PHILADELPHIA (CBS) – A major figure in Philadelphia politics and education, has passed away.

74-year-old Happy Fernadez died of complications of a stroke Saturday.

In a town known for rough and tumble politics, Happy Fernandez was different, a strong advocate of public education, a soft spoken but savvy person who was the first woman as a democrat to win an at large council seat; the first woman to run for the nomination for mayor in 1999, although unsuccessful at that point; and served for many years as president of Moore College of Art, raising its profile.

During her campaign for the nomination for mayor, Fernandez was interview by Larry Kane in her house not far from the Penn Campus and her view of Philadelphia was a city of diversity, hope and a great cultural center that should be expanded.

She arrived here in 1954 and called Philadelphia her home.

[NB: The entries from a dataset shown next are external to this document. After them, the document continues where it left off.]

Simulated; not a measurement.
{"formula": "Y2RuIr", "space_group": "Fm-3m", "property": "orbital make-up of the electronic states", "method": {"name": "r²SCAN, with Löwdin's projections of the states", "program": "our DFT code", "known_error": "In our tests on 61 crystals, our DFT code and VASP agreed within 0.05 eV on a centre and 1 point on a share nine times in ten, but another choice of orbitals often changes a share by 10 to 60% of itself, and typically moves a centre by 0.1 eV, or by 0.3 for an early metal's d and 0.7 for a metal's p."}, "notes": ["Our DFT code projects the states on free atoms' orbitals, made orthogonal by Löwdin's method, and our own script averages over energy, so counts and shares are approximate.", "A shell's centre is the mean energy of the middle 80% of its filled states, over all its element's atoms, and its marks are the means around their 10% and 90% points. Its count includes its share of the bonds, so a formally empty shell has one too.", "Energies are from the Fermi level, and states are counted down to −12 eV, or −17 for Y 4d. A shell may have gaps between its marks, so its centre is a mean and needn't be a level. Weight in a distant band can pull a mark far out, and the centre too.", "Densities of states are of both spins, and are converged to about 5%, except beside narrow peaks and in dips. Those at the Fermi level are averaged over about 0.1 eV, so beside a steep edge they take in its tail.", "The rest of the states lies in shells that aren't named, such as most elements' outer s, or in no orbital, as between the atoms. Most metals' empty p shells aren't projected on, so their neighbours' counts and shares take in part of that weight.", "The d shell of Y is wide enough to take in part of the neighbours' states, so its weight in the filled states and at the Fermi level can be too high.", "These states are calculated without spin–orbit coupling, which would split Ir 5d."], "values": {"filled_shells": {"Y 4d": {"electrons_per_atom": 2.1, "centre_eV": -2.19, "lower_mark_eV": -3.7, "upper_mark_eV": -0.6}, "Ru 4d": {"electrons_per_atom": 7.5, "centre_eV": -1.47, "lower_mark_eV": -3.0, "upper_mark_eV": -0.7}, "Ir 5d": {"electrons_per_atom": 8.1, "centre_eV": -2.37, "lower_mark_eV": -3.2, "upper_mark_eV": -1.0}}, "states_at_the_fermi_level_per_eV_per_atom": 0.45, "mean_states_per_eV_per_atom_in_ranges_from_the_fermi_level": {"−1.5 to 0 eV": 1.45, "−0.3 to 0 eV": 0.49, "0 to 0.3 eV": 0.38, "0 to 1.5 eV": 0.41}, "shares_at_the_fermi_level_percent": {"Y 4d": 35, "Ru 4d": 27, "Ir 5d": 14, "the rest": 24}, "states_at_the_fermi_level_per_eV_per_atom_of_its_element": {"Y 4d": 0.31, "Ru 4d": 0.48, "Ir 5d": 0.25}}, "structure": {"cell": {"a": 6.803}, "sites": [["Y", "8c", 0.25, 0.25, 0.25], ["Ru", "4a", 0, 0, 0], ["Ir", "4b", 0.5, 0.5, 0.5]], "relaxed_in": "r²SCAN", "starting_structure": "a calculated one from the Materials Project"}, "ground_state": {"method": "r²SCAN", "program": "our DFT code", "energy_above_hull_meV_per_atom": 31, "magnetic_order": "none"}, "notes_on_the_results": {"notes": ["Within 1.5 eV of the Fermi level the density of states, per eV and atom and averaged over about 0.1 eV, is highest (2.80) at −1.20 eV. It stays above half of that from −1.53 to −0.73 eV, which reaches beyond those 1.5 eV. Within 1.5 eV of the Fermi level it is lowest (0.21) at +0.55 eV."]}, "run_times": {"this_property": ["Our DFT code, r²SCAN single point with density of states (4 atoms, 9×9×9 k-mesh, 17×17×17 k-mesh for the density of states): 16 s on 4 vCPUs (Intel Xeon)."]}}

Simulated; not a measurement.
{"formula": "Ir4Ga8B", "space_group": "I4_1/acd", "property": "Mössbauer parameters", "of": {"nucleus": "193Ir"}, "method": {"name": "r²SCAN", "program": "our DFT code", "known_error": "In our tests its isomer shifts missed 7 measured ones by 0.12 mm/s on average, of a range of 2.5, but none was in an alloy."}, "notes": ["The parameters are for atoms at rest. They are calculated with harder PAW data than usual. Velocities are for the γ ray of 73 keV. The splitting has the sign of eQVzz, for the ground level's tabulated quadrupole moment Q of +751 mb (Stone, IAEA, INDC(NDS)-0833, 2021). A site's number counts its element's sites in the structure's order.", "The isomer shift is against Ir metal, from the density at the nucleus by a straight line that is fitted to the measured shifts of 7 sites. So few sites make the known error itself unsure, and five of them are complex ions, which we calculated in salts of our own choice. We have compared this nucleus's splitting with measurement in only one oxide, where they agreed.", "Spin–orbit coupling is left out, which can move the gradients at and beside Ir. In our tests it moved some heavy elements' by next to nothing, and Bi's in Bi₂Se₃ by over half.", "In our repeats, our DFT code's and VASP's largest splittings of this nucleus differed by over a quarter in 8 of 34 crystals."], "structure": {"origin_choice": 2, "cell": {"a": 8.532, "c": 21.094}, "sites": [["Ir", "16d", 0, 0.25, 0.0228], ["Ir", "16f", 0.1763, 0.4263, 0.125], ["Ga", "32g", 0.0614, 0.035, 0.3117], ["Ga", "32g", 0.0638, 0.0346, 0.4406], ["B", "8b", 0, 0.25, 0.125]], "relaxed_in": "r²SCAN", "starting_structure": "a measured one from the Crystallography Open Database"}, "values": {"sites": {"Ir1": {"isomer_shift_mm_per_s": -0.19}, "Ir2": {"isomer_shift_mm_per_s": -0.26}}, "mean_isomer_shift_mm_per_s": -0.22}, "ground_state": {"method": "r²SCAN", "program": "our DFT code", "energy_above_hull_meV_per_atom": 0, "magnetic_order": "none"}, "notes_on_the_results": {"notes": ["By Löwdin's projections, Ir1's d orbitals hold 8.04 electrons, and dxy + dx²−y² − (dxz + dyz)/2 − dz² is −0.16, with z along the axis of Vzz; Ir2's d orbitals hold 8.03 electrons, and dxy + dx²−y² − (dxz + dyz)/2 − dz² is −0.17, with z along the axis of Vzz. These counts move charge from anions to cations, so they compare only between sites with like neighbours, and to about 0.03 electron. A positive imbalance makes Vzz more positive, but uneven p orbitals, which aren't counted, often outweigh it.", "The remaining notes are on the crystal's structure and ground state.", "The ground state's Fermi level lies about 0.7 eV below a gap of about 0.5 eV, with 4 holes between them for every 52 atoms."]}, "run_times": {"this_property": ["Our DFT code, r²SCAN single point with electric field gradients, 2 runs (52 atoms, 800 eV cutoff): 3.7 min (75 k-points) and 5.2 min (147 k-points) on 16 vCPUs (AMD EPYC).", "Our DFT code, r²SCAN single point (52 atoms, 147 k-points): 93 s on 16 vCPUs (AMD EPYC).", "Together these used 2.8 vCPU-hours."]}}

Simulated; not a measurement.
{"formula": "Fr3Sb", "space_group": "Fm-3m", "property": "spin–orbit splittings at the band edges", "method": {"name": "r²SCAN with spin–orbit coupling", "program": "dft", "known_error": "In our tests on 11 semiconductors with no atom heavier than tellurium, r²SCAN's split-off energies were typically 5% under the measured ones (in Carrier and Wei, arXiv:cond-mat/0403409), while its gaps are usually too narrow, and its spin splittings have had only one test against measurement (Sakano et al., arXiv:1205.3005)."}, "notes": ["The bands, and so the gap, were made self-consistent with spin–orbit coupling, with no atom moved.", "The crystal has an inversion, which with time reversal keeps every level twofold, so no band's spins are split.", "The remaining notes are on the crystal's structure and ground state.", "Nearly all the compounds of Fr from which the hull is built are copies of like elements' compounds, so a missing competing phase is likelier than usual.", "Without spin–orbit coupling, a narrow gap in r²SCAN+rVV10 of a compound of Sb, Te, Hg or Tl can be too wide as well as too narrow."], "values": {"r²SCAN_gap_without_the_coupling_eV": 0.64, "r²SCAN_gap_with_the_coupling_eV": 0.61, "valence_top_at": "X", "conduction_bottom_at": "Γ", "valence_spin_splitting_meV": 0, "valence_spin_splitting_coefficient_α_eV_Å": 0, "conduction_spin_splitting_meV": 0, "conduction_spin_splitting_coefficient_α_eV_Å": 0}, "structure": {"cell": {"a": 9.302}, "sites": [["Fr", "4a", 0, 0, 0], ["Fr", "8c", 0.25, 0.25, 0.25], ["Sb", "4b", 0.5, 0.5, 0.5]], "relaxed_in": "r²SCAN+rVV10", "starting_structure": "a guess, made by putting other elements into another crystal's structure, with its cell estimated from like compounds, by learned potentials and a fit to DFT's volumes"}, "ground_state": {"method": "r²SCAN+rVV10", "program": "dft", "energy_above_hull_meV_per_atom": 0, "magnetic_order": "none"}, "notes_on_the_results": {"notes": ["Without the coupling, neither edge is a threefold level that lies clear of the other bands, so no split-off energy is given."]}, "run_times": {"this_property": ["r²SCAN single point, 2 runs (4 atoms): 4 s (4×4×4 k-mesh) and 9 s (6×6×6 k-mesh) on 4 vCPUs (Intel Xeon).", "r²SCAN single point with band energies, 2 runs (4 atoms, 5×5×5 k-mesh): 5 s (bands at 5 k-points) and 9 s (bands at 29 k-points) on 4 vCPUs (Intel Xeon).", "r²SCAN+SOC single point with band energies (4 atoms, 4×4×4 k-mesh, with a search for the band edges over many further k-points): 46 s on 16 vCPUs (Intel Xeon).", "Together these used 14 vCPU-minutes."]}}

Although some would call her low key, she didn’t have the usual political ego.

She played a major role in seeking more public support for education and urged students to get more involved.

Happy Fernandez was a soft spoken politician who was gracious and courteous, a trait that was treasured in the rough terrain of Philadelphia City Council.

Philadelphia city council president, Darrell L. Clarke, released the following statement on the passing of Fernandez:

“Happy Fernandez had a personality and a heart befitting her name. My sadness at her passing is tempered by knowing her unique, sunny idealism has inspired countless others.

“I first came to know Happy when she was a Councilwoman and I was one of a crowd of young, anonymous staffers. Councilwoman Fernandez was always generous with her time and attention. Notably, she took the trouble to learn our names and always had a kind word.

“Councilwoman Fernandez will go down in Philadelphia history as the first woman to seek a major-party nomination for Mayor, and it is my sincere hope that more women follow in her footsteps. Happy was proof that idealism and a generous spirit are assets, not roadblocks, in civic life. May her passion for public education, for the young, and for the less fortunate live on across this City she loved so dearly.

“I extend my heartfelt condolences to her husband, Rev. Richard Fernandez, their sons and their grandchildren.”